Portomaso marina is the high-end yacht harbour, dominated by the Hilton tower. The marina-edge restaurants are correct and expensive. Pleasant 15-minute stroll if you are passing; not worth the bus ride otherwise.
The Valletta ferry crossing
The Sliema-Valletta ferry is a 5-minute crossing that costs €1.50 each way. It is also a small experience in itself: leave the open boat deck for the lower seating, climb back up for the approach into Marsamxett harbour, and you get the same view of the Valletta bastions that the cruise tour boats charge €35 to show you.
Do this in both directions in one day. Crossing in is the photograph of the Valletta skyline. Crossing back is the photograph of the Sliema seafront with the Tigne tower behind it. The ferries are old (1980s vintage) and creak; this is part of the experience.
Swimming spots
The Sliema “beaches” are limestone rock platforms, not sand. The most usable spots:
- Exiles Bay (Triq il-Knisja), the small sheltered swimming spot near the Carmelite chapel, with concrete steps into deeper water. Locals use it for morning swims year-round.
- Tigne Point platforms at the tip of the peninsula, broader rock platforms with sea-access ladders.
- Surfside Sliema at Fond Ghadir, a small concrete-and-rock platform with kiosks behind. Family-friendly for the gradient.
For a sand beach you need to leave the region. Mellieha Bay in the north is 30 minutes by car; Riviera Beach (Ghajn Tuffieha) is 45 minutes.
What about Paceville
Paceville is the nightlife strip at the northern end of St Julian’s. From around 22:00 to 03:00 it concentrates Malta’s club, drink-deal and stag-party scene. There is nothing wrong with going if that is the night you want; there is something wrong with booking a hotel within audible distance of it without knowing what you are booking. The two go separately:
- Daytime Paceville is empty, with morning-after debris being cleaned up. Nothing to do.
- Evening Paceville (after 22:00) is loud, sticky, mostly under 25, almost entirely British and Italian.
If you are travelling with kids, with elderly parents, or as a couple looking for a quiet break, route around Paceville entirely. If you are travelling with a group of 20-somethings for a stag weekend, this is what you came for.
Skip
- The Bay Street Complex in St Julian’s, a mid-2000s shopping mall on the Paceville strip. Identical to any mall in Europe, with the bonus of being directly above an active nightclub.
- Most of the chain restaurants along Bisazza Street in Sliema. T.G.I. Fridays, Hard Rock, the Maltese mid-market chain clones. Eat at Ta’ Kris, Capo Crudo, Tarragon, or any of the small Maltese kitchens a block back from the seafront instead.
- The Maltese folklore evening shows at the larger hotels. Folklore-as-floor-show, not the real festas (those are on a public calendar in the inland villages; see the Mdina, Rabat & the centre hub).
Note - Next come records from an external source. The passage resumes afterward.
[LDA] CsAu (Pm-3m), -2.25% uniaxial strain along [111]: hole conductivity effective mass (directional harmonic mean) = 0.091 m0, strain energy = 2.137 meV/atom, applied uniaxial stress (σ > 0 for tension) = -0.937 GPa
[HSE06@PBE] lead mercury zinc selenide Pb6HgZnSe8 (P2/m, #10): calculated band gap = 1.24 eV
[r²SCAN] Fe3PO4F3 (R3, #146): maximum local spin moment = 3.650 μB
[r²SCAN] VPdTe2S2 (P2/m, #10): average distance from the V site to its 6 nearest neighbors = 2.575 Å
[PET-MAD-S 1.6+D3(BJ) (machine-learned potential)] yttrium scandium gallium nitride YSc2Ga2N5 (Imm2, #44): volume = 11.3 Å3/atom
[LDA] hafnium titanium silicide HfTiSi2 (Pmc21, #26), +4.5% biaxial strain in the (001) plane: volume = 16.1 Å3/atom
[RPBE] scandium aluminum oxide ScAlO3 (R3c, #161) (remark: doubtful: it includes the strain energy of another functional's geometry): enthalpy of formation = -3.03 eV per atom
[LDA (VWN)] Mo2Re intermetallic (Fmmm, #69), +1% biaxial strain in the (001) plane: calculated band gap = 0.00 eV [experimental value: unstrained Mo2Re (phase not stated): band gap 0 eV (a metal, no gap)]
[PBEsol] layered perovskite Sr2MoO4 (I4/mmm, #139), on the lattice of Sr2SnO4: density of states N(E) averaged over approximately EF ± 0.2 eV = 0.364 states/eV per atom, electron spin polarization in an energy window around EF = 25.92 %, maximum local spin moment = 0.945 μB
[MACE-MPA-0+D3(BJ) (machine-learned potential)] cesium rubidium iodide Cs2RbI3 (I4/mmm, #139), +1.5% uniaxial strain along [001] (remark: without LO-TO splitting): highest-frequency Γ mode without LO–TO splitting = 80 cm⁻¹
[SCAN] titanium tin selenide TiSnSe4 (Cmmm, #65): density of states N(E) averaged over approximately EF ± 0.2 eV = 0.204 states/eV per atom
[rigid-ion Morse (force field)] SnSi3O8 (C2, #5) (remark: without LO-TO splitting): highest-frequency Γ mode without LO–TO splitting = 1057 cm⁻¹
[CHGNet 0.3.0 (machine-learned potential)] diamond cubic Si (Fd-3m): polycrystalline shear modulus in the Voigt-Reuss-Hill approximation = 42.00 GPa, polycrystalline Young's modulus (Hill) = 105.0 GPa, single-crystal elastic constant C11 = 118.4 GPa, single-crystal elastic constant C12 = 45.86 GPa, single-crystal elastic constant C44 = 46.30 GPa, ν_VRH = 0.250 [experimental value: shear modulus 64 GPa (300 K), Young's modulus 160 GPa (roughly), C11 165.7 GPa (single crystal, 293 K, ultrasonic), C12 63.9 GPa (diamond, 300 K), C44 79.6 GPa (cubic, single crystal, 298 K), Poisson's ratio 0.28 (cubic)]
[HSE06@PBE] cadmium zinc sulfide Cd3ZnS4 (Pm, #6), +1% biaxial strain in the (001) plane, other dimensions held: calculated lowest direct bandgap = 2.153 eV
[PBE+D3(BJ)] SnSiS4 (P3m1, #156): enthalpy of formation = -0.56 eV per atom
[r²SCAN] tungsten sulfide WS3 (Pm-3m, #221), -1.2% biaxial strain in the (111) plane (remark: doubtful): strain energy = 2.962 meV/atom
[HSE03] K2AuGaCl6 (Fm-3m): calculated lowest direct bandgap = 0.191 eV
[PET-OMAD-S+D3(BJ) (machine-learned potential)] mercury gallium sulfide HgGa2S4 (P-42m, #111): bulk modulus B0 = 51 GPa [experimental value: HgGa2S4 (defect chalcopyrite, I-4): bulk modulus 48.1 GPa (powder, high-pressure experiment)]
[rev-vdW-DF2] tungsten molybdenum vanadium selenide WMo2VSe8 (Pmm2, #25) (remark: doubtful): density of states N(E) averaged over approximately EF ± 0.4 eV = 0.285 states/eV per atom
[PBEsol] In2NSb (Cm), -2.4% uniaxial strain along [100]: strain energy = 3.823 meV/atom, applied uniaxial stress (σ > 0 for tension) = -1.999 GPa
[r²SCAN] YScB2O6 (R-3, #148), +2% biaxial strain in the (0001) plane: hole conductivity effective mass (directional harmonic mean) = 1.759 m0, strain energy = 7.488 meV/atom, average of the two in-plane principal stresses (tension taken as positive) = 5.976 GPa
[r²SCAN] pyrite-type PtP2 (Pa-3, #205): enthalpy of formation = -0.80 eV per atom
[PBEsol] NbFeCo3Cu3 intermetallic (P-4m2, #115): density of states N(E) averaged over approximately EF ± 0.2 eV = 0.605 states/eV per atom, electron spin polarization in an energy window around EF = -61.46 %, maximum local spin moment = 2.794 μB
[PBEsol] MnCuZnAl intermetallic (P4mm, #99), +1.12% shear strain between [100] and [001]: magnetization M = 0.60 Bohr magnetons per atom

Half-day cultural excursions from Sliema
The strength of Sliema as a base is not its own attractions but its proximity to the rest of Malta. From the Strand Wharf you can be in Valletta in 5 minutes, in Mdina in 50 minutes (bus #202 direct), or in Mellieha in 70 minutes (bus #X1). Treat your hotel as the bedroom and the rest of the country as the day’s program.